Sir Alex Ferguson mortifies his flesh, but to no avail.

It was never supposed to be this way. Things like this aren’t supposed to happen in football. An exciting day—that’s what we thought we would see. A contest. A game! Now the sole remaining question—the final, terrifying, all-important question—is how can we go on? How can we placate the wrath of a God who may no longer be willing to forgive us? How can we purify ourselves? How can we ever be safe?

Van der Sar Agonistes

The players writhe in agony.

The players cry out for help that does not come.

Wayne Rooney roars his defiance to the heavens as Ryan Giggs goes down.

5 comments
  • Look at the last picture, though—Carrick looks secretly pleased that the plague is happening.

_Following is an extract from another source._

Estimates, from a fitted model

# ML-estimated band gap [eV]; ML-estimated enthalpy of formation from the elements [eV atom⁻¹]
Ba6Al2GeSe11 = 2.29 -1.8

    (By the way, I’ve been traveling for the last two days and haven’t had internet access. Every time I work up the courage to mug someone for their Blackberry, a police officer wanders by, quietly whistling an Irish air, swinging his billy club by the strap. Normal blog service resumes tomorrow.)

  • [Very glad to hear it. Don't get yourself arrested so close to the finish liiiiiiiine.]

  • How do I stop laughing @ Van Der Sar in the 2nd and 3rd photo?

    *newbie alert*


  • Guys!


    I’m comin’, guys!


    Hey! Don’t celebrate without me!


    I’m almost there!


    Here I am, guys!


    Somebody nooootice meeeeee!

  • *guffaws*

    No stop, I can’t take it anymore.